Well, Johnathan certainly got the hero bit of that in his review, but the only villains he referred to were Katherine Hepburn's ghastly family.
The Aviator has just been nominated for 14 BAFTAs, i.e British Oscars, and looks set to do very well at the real thing.
Will there now be more wacky but true-life entrepreneur movies? If there is one thing Hollywood loves even more than its own silly lefty opinions, it is money.

Sunday
There are a lot of big shiny 1940s-era aircraft zooming across our cinema screens at the moment. Yeh! We have had Sky Captain and the World of Tomorrow, we are due to get the remake of The Flight of Phoenix, based on the wonderful old movie starring James Stewart, and I have just returned from watching The Aviator, starring Leonardo Di Caprio as mogul, test pilot and eccentric, Howard Hughes. It is a fine film, and makes a number of important points about the man himself, the nature of doing business in America in the mid-20th Century and the evolution of modern air travel.
The story is quite well known of how a rich young oil family son becomes a major player in the aviation industry, challenges rivals like PanAm, produces smash-hit movies, before descending into madness and solitude. Director Martin Scorcese has long been fascinated with Hughes' tale and gets DiCaprio to convey the mixture of driving ambition, brilliant engineering skills, bravery and craziness. Hughes could be seen, from one vantage point as an almost Randian-style business hero, challenging rivals like PanAm, whose boss was played with appropriate menacing charm by Alec Baldwin.
There are two great scenes which get the pro-enterprise, unpretentious side of Hughes across. He drives with his then girlfriend, Katherine Hepburn, excellently played by Cate Blanchett, to see Hepburn's family. At lunch, Hepburn's mother, instantly declares to Hughes that "we are all socialists here", and "I do hope you are not a Republican", and Hughes, bless him, looking around the vast mansion and its grounds, is too dumbstruck at these comments to make a fast and smart reply. Recovering his composure, later Hughes tells the preening Hepburns that his favourite reading is technical engineering reports on planes, which of course has the welcome effect of shutting the ghastly Hepburns up.

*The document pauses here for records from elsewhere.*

Relaxed structures from a DFT study of N on O's site in amorphous In-Ga oxide (In:Ga = 1:1)

They can include metastable forms and reference structures, such as a clean host or a free molecule. Learned potentials proposed many of the starting structures, and made any amorphous part.

A periodic cell (Ga36In36NO107, charge +1), relaxed in r2SCAN:
180
Lattice="13.1988 0 0 0 13.1988 0 0 0 13.1988" pbc="T T T"
O 0.606 3.806 0.105
Ga 1.816 7.795 0.079
Ga 7.416 12.252 0.107
In 4.786 10.03 0.17
In 12.236 9.737 0.323
In 7.174 7.471 0.367
Ga 10.456 12.949 0.431
Ga 6.013 1.68 0.476
Ga 5.067 4.748 0.63
O 9.176 6.925 0.595
O 1.868 6.062 0.819
O 2.981 8.974 0.777
O 11.741 11.76 1.023
In 12.534 5.039 1.133
O 1.504 11.935 1.115
O 11.026 3.508 1.239
O 12.964 1.191 1.312
In 8.986 2.89 1.304
O 6.443 9.153 1.312
O 6.011 6.043 1.547
O 3.996 11.169 1.641
O 4.78 0.936 1.663
O 9.76 0.914 1.668
O 0.546 9.35 1.84
Ga 13.161 12.631 1.804
O 3.877 4.01 1.864
Ga 10.289 7.486 1.938
Ga 2.277 10.343 1.897
O 7.109 12.173 1.921
O 12.034 6.827 1.97
O 10.743 9.268 1.955
O 7.214 2.009 2.074
Ga 11.977 2.378 2.336
Ga 4.012 2.264 2.627
In 2.748 5.75 2.673
In 5.21 12.264 2.845
O 13.136 3.752 2.913
O 8.329 4.243 2.878
Ga 13.175 7.972 2.952
Ga 6.91 9.363 3.081
In 8.339 0.261 3.185
O 2.415 1.73 3.358
Ga 5.895 6.293 3.395
O 4.205 7.041 3.413
Ga 6.951 3.105 3.643
O 1.115 6.717 3.62
O 9.78 6.899 3.594
O 13.004 12.362 3.592
O 7.017 7.662 3.821
O 2.385 10.177 3.751
In 10.701 10.274 3.785
O 11.429 1.654 3.874
Ga 1.309 3.106 3.892
O 9.969 12.241 3.918
O 5.181 2.545 4.032
Ga 9.34 5.178 4.047
O 5.55 10.2 3.961
O 8.548 9.788 4.083
O 2.526 4.444 4.326
In 3.974 8.908 4.413
O 12.499 8.988 4.354
O 4.256 12.978 4.504
Ga 11.511 13.088 4.534
O 8.098 1.917 4.58
O 6.133 4.852 4.552
O 6.989 12.524 4.648
In 0.663 10.791 4.755
O 10.511 4.254 5.092
In 8.7 7.873 5.202
In 2.536 0.672 5.277
O 0.815 2.183 5.449
In 4.274 3.746 5.491
In 11.93 2.702 5.643
In 1.379 6.178 5.623
O 11.806 11.067 5.61
O 8.459 5.85 5.677
O 2.712 7.876 5.69
In 7.838 10.957 5.741
Ga 5.559 12.976 5.826
O 1.379 12.372 6.039
O 11.527 0.591 6.22
O 13.181 4.541 6.243
Ga 7.758 1.851 6.385
O 10.275 8.503 6.42
Ga 6.832 5.278 6.457
O 6.019 1.366 6.649
O 3.266 2.185 6.593
O 5.509 6.798 6.61
In 12.281 8.937 6.602
Ga 9.616 4.387 6.722
O 1.054 9.837 6.738
O 7.974 3.611 6.814
O 2.829 5.091 6.807
O 7.633 8.977 6.786
O 4.659 9.505 6.774
O 5.385 4.305 7.148
O 4.08 12.672 7.109
In 1.564 3.328 7.214
O 0.143 7.146 7.165
Ga 2.78 8.912 7.194
O 6.463 11.701 7.192
O 9.249 11.375 7.281
In 11.254 12.126 7.435
O 10.965 3.179 7.483
Ga 6.018 8.344 7.457
Ga 1.54 11.471 7.604
O 8.747 0.97 7.659
Ga 4.129 6.06 7.7
In 12.185 5.466 7.935
Ga 4.745 11.106 7.867
O 10.139 5.634 7.973
In 4.578 1.208 8.235
In 9.455 9.385 8.189
O 11.632 10.123 8.334
O 2.94 10.49 8.329
O 7.257 5.557 8.402
O 3.088 7.537 8.425
Ga 10.19 1.843 8.473
In 7.865 12.44 8.703
O 0.788 4.684 8.806
O 1.067 1.956 8.855
O 11.296 0.44 8.967
Ga 5.915 4.248 8.98
Ga 8.784 6.177 9.129
O 0.665 12.094 9.08
O 4.51 2.968 9.221
In 1.204 7.027 9.182
O 5.914 8.117 9.26
O 4.582 5.519 9.43
O 6.283 0.436 9.637
O 9.32 7.856 9.598
O 8.239 10.502 9.69
O 5.068 10.911 9.709
O 3.335 0.315 9.751
Ga 1.518 0.42 9.797
O 12.339 6.757 9.758
O 1.21 9.062 9.862
O 9.546 2.612 10.021
Ga 0.734 3.348 10.039
In 12.789 10.379 10.144
In 3.116 9.789 10.382
O 6.746 3.51 10.5
O 8.879 13.1 10.455
In 6.549 9.577 10.572
Ga 10.713 0.007 10.654
In 7.754 1.632 10.8
O 11.093 11.427 10.758
O 12.356 3.065 10.929
O 8.984 5.504 10.887
In 4.731 6.802 10.963
In 4.843 12.689 11.034
In 4.15 2.933 11.208
N 1.593 6.166 11.178
O 2.062 3.183 11.297
In 10.499 3.957 11.357
Ga 12.855 6.675 11.524
In 9.423 10.408 11.487
O 1.044 0.359 11.627
O 2.585 7.233 11.603
O 4.728 8.822 11.606
In 9.76 7.317 11.737
O 3.215 11.335 11.833
Ga 7.424 4.545 11.877
O 7.972 8.771 11.974
O 10.915 9.009 11.992
O 6.449 6.138 12.073
O 0.349 10.664 12.078
O 4.804 1.28 12.177
O 11.166 0.811 12.253
O 3.941 4.829 12.32
O 11.488 5.678 12.32
O 6.152 11.346 12.268
In 13.1 1.909 12.547
O 8.824 3.501 12.55
Ga 2.014 4.75 12.477
Ga 1.573 11.952 12.453
O 7.4 0.832 12.761
O 0.071 7.945 12.774
O 9.154 11.721 13.078
O 6.226 3.511 13.176

A periodic cell (Ga36In36NO107, charge +1), relaxed in HSE06:
180
Lattice="13.1988 0 0 0 13.1988 0 0 0 13.1988" pbc="T T T"
O 6.246 3.521 0.003
O 0.572 3.815 0.088
Ga 1.848 7.772 0.051
Ga 7.401 12.265 0.102
In 4.802 10.013 0.192
In 12.246 9.729 0.315
In 7.164 7.452 0.371
Ga 10.441 12.941 0.427
Ga 6.01 1.694 0.475
Ga 5.048 4.735 0.625
O 9.164 6.941 0.61
O 1.889 6.057 0.816
O 2.976 8.982 0.758
O 11.726 11.75 1.01
In 12.506 5.037 1.117
O 1.481 11.935 1.091
O 12.952 1.185 1.291
In 8.993 2.888 1.325
O 11.026 3.51 1.281
O 6.444 9.13 1.322
O 6.003 6.032 1.543
O 3.979 11.178 1.613
O 9.726 0.897 1.657
O 4.776 0.963 1.67
O 0.532 9.351 1.83
Ga 13.14 12.624 1.786
O 3.887 4.021 1.899
Ga 2.255 10.347 1.864
O 7.075 12.194 1.913
O 12.032 6.819 1.966
Ga 10.286 7.484 1.953
O 10.753 9.259 1.978
O 7.219 2.01 2.076
Ga 12.022 2.393 2.341
Ga 4.018 2.281 2.648
In 2.737 5.744 2.675
In 5.176 12.27 2.822
O 13.184 3.755 2.894
O 8.343 4.222 2.914
Ga 13.172 7.973 2.946
Ga 6.897 9.342 3.1
In 8.323 0.241 3.183
O 2.43 1.745 3.4
Ga 5.893 6.286 3.39
O 4.201 7.034 3.388
Ga 6.96 3.089 3.65
O 1.126 6.734 3.63
O 9.779 6.887 3.605
O 12.983 12.343 3.57
O 2.363 10.178 3.717
O 7.02 7.648 3.829
In 10.699 10.278 3.78
O 11.465 1.663 3.869
Ga 1.32 3.121 3.924
O 5.506 10.175 3.925
O 9.976 12.24 3.891
O 5.187 2.564 4.048
Ga 9.344 5.173 4.076
O 8.54 9.779 4.105
O 2.539 4.457 4.34
In 3.932 8.896 4.346
O 12.506 8.993 4.348
O 4.279 12.983 4.503
Ga 11.507 13.095 4.505
O 8.084 1.88 4.582
O 6.132 4.864 4.566
In 0.661 10.799 4.74
O 7.006 12.483 4.664
O 10.517 4.247 5.111
In 8.711 7.867 5.215
In 2.568 0.685 5.292
O 0.809 2.208 5.473
In 4.284 3.758 5.502
In 1.389 6.198 5.629
O 11.799 11.05 5.598
In 11.926 2.687 5.658
O 8.471 5.854 5.698
O 2.736 7.893 5.682
In 7.841 10.935 5.768
Ga 5.581 12.969 5.823
O 1.411 12.374 6.008
O 11.528 0.566 6.196
O 13.182 4.573 6.248
Ga 7.765 1.844 6.39
O 10.285 8.487 6.443
Ga 6.841 5.274 6.467
O 3.263 2.205 6.599
O 5.524 6.793 6.647
In 12.286 8.956 6.583
O 6.029 1.354 6.652
Ga 9.631 4.364 6.742
O 1.067 9.85 6.713
O 7.982 3.606 6.795
O 2.827 5.1 6.811
O 7.645 8.964 6.803
O 4.688 9.508 6.816
O 4.101 12.684 7.112
In 1.555 3.351 7.213
O 5.389 4.306 7.162
O 0.165 7.182 7.159
Ga 2.811 8.921 7.186
O 6.475 11.699 7.207
O 9.247 11.353 7.294
In 11.232 12.119 7.407
O 10.942 3.124 7.472
Ga 6.029 8.34 7.477
Ga 1.548 11.475 7.575
O 8.737 0.954 7.665
Ga 4.137 6.048 7.703
In 12.211 5.531 7.921
Ga 4.754 11.115 7.87
O 10.169 5.59 8.007
In 4.597 1.219 8.231
In 9.474 9.377 8.202
O 11.655 10.139 8.314
O 2.943 10.502 8.311
O 7.281 5.548 8.409
O 3.091 7.534 8.411
Ga 10.176 1.817 8.493
In 7.866 12.429 8.71
O 1.045 1.967 8.837
O 0.764 4.687 8.803
O 11.274 0.401 8.96
Ga 5.93 4.254 9.003
Ga 8.806 6.172 9.135
O 0.7 12.106 9.061
O 4.553 2.958 9.247
In 1.228 7.058 9.201
O 5.933 8.133 9.292
O 4.596 5.525 9.435
O 6.279 0.422 9.64
O 9.349 7.849 9.6
O 8.244 10.496 9.707
O 5.057 10.929 9.714
Ga 1.521 0.443 9.782
O 3.34 0.379 9.76
O 12.382 6.796 9.751
O 1.238 9.089 9.877
O 9.54 2.595 10.036
Ga 0.675 3.347 10.019
In 12.812 10.414 10.112
In 3.12 9.847 10.375
O 8.871 13.104 10.441
O 6.801 3.512 10.494
In 6.544 9.618 10.59
O 11.071 11.382 10.735
Ga 10.7 13.162 10.65
In 7.737 1.62 10.783
O 12.317 3.066 10.935
O 8.985 5.515 10.896
In 4.795 6.877 10.887
In 4.831 12.706 11.038
In 4.056 2.878 11.192
N 1.614 6.165 11.177
O 1.993 3.162 11.279
In 10.473 3.964 11.35
Ga 12.871 6.682 11.52
In 9.419 10.377 11.508
O 1.027 0.375 11.605
O 2.613 7.186 11.595
O 4.71 8.861 11.597
In 9.75 7.305 11.758
O 3.186 11.383 11.799
Ga 7.407 4.531 11.903
O 7.948 8.76 11.973
O 6.418 6.133 12.075
O 10.881 8.988 12.059
O 0.315 10.693 12.056
O 11.17 0.769 12.241
O 4.793 1.284 12.18
O 3.903 4.713 12.345
O 11.495 5.687 12.297
O 6.131 11.349 12.278
Ga 1.547 11.97 12.432
In 13.083 1.909 12.531
Ga 1.998 4.736 12.47
O 8.844 3.554 12.596
O 7.376 0.836 12.742
O 0.104 7.954 12.757
O 9.131 11.725 13.059

A periodic cell (Ga36In36O108), relaxed in r2SCAN:
180
Lattice="13.1988 0 0 0 13.1988 0 0 0 13.1988" pbc="T T T"
O 6.32 3.501 0.066
Ga 7.502 12.277 0.116
In 7.022 7.558 0.226
In 12.376 9.648 0.218
In 4.872 10.069 0.216
O 0.63 3.823 0.392
Ga 10.557 12.96 0.378
Ga 6.038 1.665 0.49
Ga 5.07 4.754 0.511
O 9.061 6.967 0.602
O 2.979 9.068 0.612
O 2.282 6.138 0.664
O 11.896 11.73 0.804
O 1.591 11.917 1.089
In 8.908 2.866 1.25
O 12.944 1.161 1.294
O 10.935 3.479 1.259
In 12.39 4.988 1.274
O 6.546 9.226 1.374
O 5.896 6.103 1.486
O 9.848 0.924 1.636
O 4.781 0.94 1.693
O 3.9 4.023 1.818
O 0.554 9.386 1.808
O 4.086 11.093 1.78
Ga 0.018 12.591 1.752
O 12.016 6.891 1.881
Ga 10.227 7.518 1.902
O 10.774 9.277 1.926
Ga 2.321 10.292 1.891
O 7.153 12.217 1.916
O 7.229 1.942 2.12
Ga 11.845 2.267 2.303
Ga 3.994 2.313 2.592
In 2.828 5.82 2.642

In a later scene, set in 1947 when Hughes is fighting for the future of his airline TWA against the monopolistic ambitions PanAm in cahoots with the U.S. Senate, Hughes makes a number of fine points about competition and business risk-taking that almost got me cheering in the stalls. Hughes wins his battle and PanAm is forced to concede.

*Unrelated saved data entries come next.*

Sn -4.557 0.01 -0.041
Te -15.677 1.598 -0.038
Te -6.812 1.599 0.003
Se -22.368 -1.421 1.832
Hg -20.074 3.113 1.942
Se -17.912 4.761 1.943
Hg -15.597 -3.071 2.045
Ag -20.065 -2.631 1.964
Se -17.793 -1.411 2.045
Se -13.441 -1.411 2.007
Ag -15.623 3.505 2.034
Ag -11.17 -2.642 2.099
Hg -11.1 3.112 2.136
Se -13.321 4.733 2.12
Se -8.865 -1.438 2.221
Sn -17.888 0.101 4.106
Te -15.593 1.639 4.092
Ag -13.399 -0.039 4.298
Sn -8.902 0.051 4.327
Te -15.626 -4.499 4.398
Te -11.189 1.611 4.458

Hg in place of one Ag atom (Ag31Hg17Se32Sn16Te32, charge +1), relaxed in r2SCAN+rVV10:
128
Lattice="-8.8399 12.2788 8.7553 8.8399 12.2788 -8.7553 -9.0468 12.2788 -8.9611" pbc="T T T"
Ag -0.218 24.545 -17.701
Se -0.156 23.162 -15.411
Te -2.363 20.056 -13.432
Ag -0.165 18.414 -13.279
Sn -4.627 18.473 -13.332
Ag -4.627 24.549 -13.332
Te 2.046 20.052 -13.152
Te -2.421 26.194 -13.183
Se -4.629 17.028 -11.196
Se -4.627 29.303 -11.216
Hg -6.819 15.437 -11.143
Hg 2.103 15.433 -11.056
Ag -2.369 15.749 -11.088
Se 4.312 17.013 -11.102
Hg -2.342 21.57 -11.108
Se -0.153 23.168 -11.149
Se -0.101 17.02 -10.986
Se -4.555 23.156 -11.04
Te -6.777 20.074 -9.09
Te -2.305 13.919 -8.992
Te 2.148 20.069 -8.964
Ag -9.029 24.584 -8.964
Te -2.307 26.202 -8.996
Sn -9.048 30.751 -8.957
Te -6.777 32.327 -9.032
Sn -4.58 12.353 -8.877
Te 6.632 13.914 -8.908
Ag -4.576 18.42 -8.904
Sn -9.009 18.456 -8.934
Sn -0.108 18.464 -8.852
Sn -4.567 24.612 -8.916
Ag -0.108 24.56 -8.863
Ag -4.587 30.677 -8.904
Ag -0.114 12.269 -8.836
Sn 4.363 12.334 -8.8
Te -6.854 13.919 -8.813
Ag 4.295 18.377 -8.799
Te -2.365 20.056 -8.773
Te -6.822 26.209 -8.821
Te 2.093 13.912 -8.726
Se -4.571 10.875 -6.768
Hg -11.247 15.387 -6.774
Se -9.054 17.015 -6.806
Se -4.566 23.183 -6.765
Hg -11.254 27.758 -6.773
Se -9.039 29.307 -6.821
Hg -6.789 9.312 -6.718
Ag -2.313 9.59 -6.674
Se 4.373 10.889 -6.665
Hg -2.307 15.447 -6.671
Ag -6.782 15.738 -6.717
Se -0.098 17.03 -6.713
Hg -6.676 21.513 -6.734
Ag -2.311 21.878 -6.681
Se -8.966 23.153 -6.671
Ag -6.782 28.027 -6.719
Hg 2.174 9.314 -6.625
Ag 6.631 9.602 -6.575
Se -0.053 10.871 -6.554
Ag 2.158 15.738 -6.636
Se -4.525 17.025 -6.612
Hg 2.078 21.52 -6.613
Se -0.054 23.175 -6.562
Se -4.519 29.299 -6.604
Se 4.434 17.006 -6.515
Te -2.254 7.766 -4.566
Te -6.724 13.915 -4.613
Te -2.265 20.06 -4.57
Te -6.745 26.179 -4.63
Sn -4.53 6.192 -4.473
Sn -8.992 12.335 -4.526
Ag -4.523 12.274 -4.486
Te 2.224 13.921 -4.525
Ag -8.933 18.387 -4.522
Sn -4.518 18.462 -4.476
Te -11.186 20.012 -4.539
Ag -13.499 24.584 -4.543
Sn -9.028 24.626 -4.518
Ag -4.531 24.556 -4.455
Ag -0.057 6.121 -4.416
Sn -0.049 12.352 -4.448
Ag -0.066 18.421 -4.419
Sn 4.385 18.454 -4.392
Te -6.774 20.069 -4.379
Te -11.282 26.213 -4.445
Te 2.146 7.766 -4.308
Te -2.322 13.919 -4.344
Te 2.151 20.069 -4.255
Te -2.325 26.198 -4.344
Ag -15.698 21.891 -2.351
Se -8.983 23.166 -2.397
Ag -2.258 3.462 -2.253
Hg -2.224 9.407 -2.325
Ag -6.738 9.604 -2.321
Ag 2.234 9.615 -2.255
Se -0.02 10.92 -2.296
Hg -6.719 15.436 -2.288
Ag -11.205 15.743 -2.344
Ag -2.254 15.75 -2.263
Se -4.521 17.024 -2.339
Ag -6.72 21.883 -2.276
Se -13.444 23.189 -2.266
Se -0.067 23.159 -2.284
Se -4.477 10.885 -2.172
Hg 2.201 15.436 -2.199
Se -8.936 17.013 -2.224
Hg -2.268 21.565 -2.235
Hg -11.228 21.69 -2.245
Se -4.465 23.162 -2.173
Se 0.003 4.743 -2.108
Se 0.006 17.026 -2.13
Te -6.678 20.055 -0.187
Sn -4.44 12.351 -0.057
Te -2.187 13.939 -0.137
Sn -8.94 18.471 -0.099
Te -2.284 7.727 -0.034
Te -6.724 13.902 0.045
Ag -4.477 18.414 -0.042
Te -11.218 20.038 -0.01
Te -2.269 20.052 0.094
Se -8.946 17.026 2.036
Se -4.495 10.888 2.107
Hg -11.148 15.446 2.084
Ag -6.686 15.746 2.123
Hg -2.211 9.491 2.191
Se -4.427 17.024 2.25
Te -6.65 13.929 4.238
Sn -8.904 12.328 4.341

Ag in place of one Hg atom (Ag33Hg15Se32Sn16Te32, charge -1), relaxed in r2SCAN+rVV10:
128
Lattice="-8.8399 12.2788 8.7553 8.8399 12.2788 -8.7553 -9.0468 12.2788 -8.9611" pbc="T T T"
Se -0.168 23.176 -15.402
Te -2.366 20.055 -13.421
Ag -0.169 18.41 -13.274
Sn -4.623 18.459 -13.326
Ag -4.587 24.564 -13.324
Sn -0.213 24.628 -13.26
Te -2.421 26.226 -13.321
Te 2.054 20.04 -13.154
Se -4.634 16.999 -11.201
Hg -6.782 27.725 -11.184
Se -4.609 29.313 -11.201
Ag -2.36 15.727 -11.104
Se 4.338 17.021 -11.081
Hg -2.34 21.605 -11.097
Se -0.135 23.151 -11.137
Hg 2.144 15.439 -11.025
Se -0.092 17.006 -10.983
Se -4.571 23.15 -11.031
Te -6.775 20.073 -9.073
Te -2.306 13.903 -8.995
Ag -9.052 24.544 -8.952
Te -2.319 26.198 -9.024
Te -6.79 32.33 -9.029
Sn -4.582 12.328 -8.907
Sn -9.014 18.449 -8.925
Ag -4.597 18.406 -8.905
Sn -0.105 18.466 -8.859
Te 2.164 20.047 -8.946
Sn -4.573 24.6 -8.902
Ag -0.12 24.552 -8.857
Ag -4.582 30.686 -8.904
Sn 4.423 12.352 -8.83
Te -6.851 13.9 -8.806
Te 6.626 13.957 -8.773
Te -2.376 20.042 -8.781
Te -6.841 26.186 -8.847
Ag 8.788 12.297 -8.749
Te 2.113 13.885 -8.726
Ag 4.35 18.382 -8.737
Se -4.58 10.871 -6.778
Se -9.039 16.979 -6.846
Se -4.57 23.158 -6.765
Se -9.046 29.299 -6.825
Hg -6.828 9.332 -6.712
Ag -2.31 9.599 -6.682
Se 4.381 10.902 -6.683
Hg -2.307 15.45 -6.676
Ag -6.779 15.735 -6.707
Se -0.105 17.023 -6.722
Hg -6.774 21.562 -6.73
Ag -2.311 21.86 -6.68
Se -8.994 23.144 -6.658
Ag -6.785 27.999 -6.747
Hg 2.211 9.327 -6.642
Ag 6.628 9.603 -6.574
Se -0.042 10.868 -6.55
Ag 2.153 15.731 -6.647
Se -4.518 17.018 -6.604
Se -0.053 23.156 -6.559
Se -4.518 29.278 -6.608
Se 4.414 16.975 -6.482
Te -11.218 20.02 -4.682
Te -2.266 7.776 -4.569
Te -6.746 13.886 -4.62
Ag -9.001 18.384 -4.586
Te -2.255 20.045 -4.561
Te -6.732 26.196 -4.616
Sn -4.522 6.171 -4.476
Ag -4.54 12.26 -4.472
Te 2.223 13.897 -4.535
Sn -4.523 18.466 -4.471
Sn -8.99 24.602 -4.532
Ag -4.52 24.556 -4.471
Te -11.261 26.184 -4.451
Ag -0.059 6.135 -4.422
Sn -0.049 12.328 -4.423
Te -2.325 13.904 -4.351
Ag -0.044 18.406 -4.423
Sn 4.385 18.449 -4.405
Te -6.797 20.041 -4.398
Te 2.16 7.769 -4.319
Te 2.143 20.069 -4.273
Te -2.312 26.197 -4.318
Ag -11.2 15.681 -2.441
Hg -11.215 21.558 -2.374
Ag -15.68 21.878 -2.382
Se -9.007 23.149 -2.402
Ag -6.72 9.588 -2.308
Se -0.054 10.879 -2.289
Hg -6.757 15.436 -2.324
Ag -2.264 15.73 -2.258
Se -4.532 17.011 -2.343
Hg -2.272 21.608 -2.252
Ag -6.74 21.869 -2.303
Se -13.414 23.154 -2.282
Se -0.053 23.163 -2.287
Hg 2.162 3.167 -2.166
Ag -2.26 3.403 -2.16
Hg -2.245 9.277 -2.22
Ag 2.21 9.597 -2.227
Se -4.456 10.869 -2.17
Se -8.96 17.016 -2.247
Se -4.486 23.148 -2.192
Se -0.015 4.754 -2.129
Se 0.01 16.997 -2.127
Te -6.686 20.042 -0.195
Te -2.211 13.909 -0.14
Sn -8.949 18.449 -0.101
Ag -4.471 18.415 -0.054
Ag -8.94 24.539 -0.098
Sn -4.479 12.323 -0.041
Te -6.74 13.914 0.028
Sn -0.005 18.461 -0.005
Te -11.205 20.05 -0.022
Te -2.256 7.736 0.092
Te -2.263 20.055 0.076
Se -8.945 17.005 2.036
Hg -6.683 9.284 2.138
Se -4.469 10.869 2.087
Hg -11.146 15.395 2.082
Ag -6.678 15.722 2.139
Ag -2.212 3.294 2.191
Ag -2.207 9.567 2.176
Hg -2.206 15.444 2.182
Se -4.418 17.018 2.25
Sn -8.898 12.322 4.331
Te -6.631 13.909 4.256
Ag -4.431 12.266 4.382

Hughes was a troubled man and spent the last two decades of his life in circumstances so lonely and depressed that it of course will colour one's view of his life in the round. But I came away from the film feeling a certain admiration for Hughes in how he was willing to challenge the status quo. Long after people have forgotten corrupt U.S. senators and complacent airline bosses, they will remember the man who built and flew some amazing planes. I also cannot help but wonder whether people will think something similar in future about our contemporary airline boss and daredevil man of action, Britain's own Richard Branson. We shall see.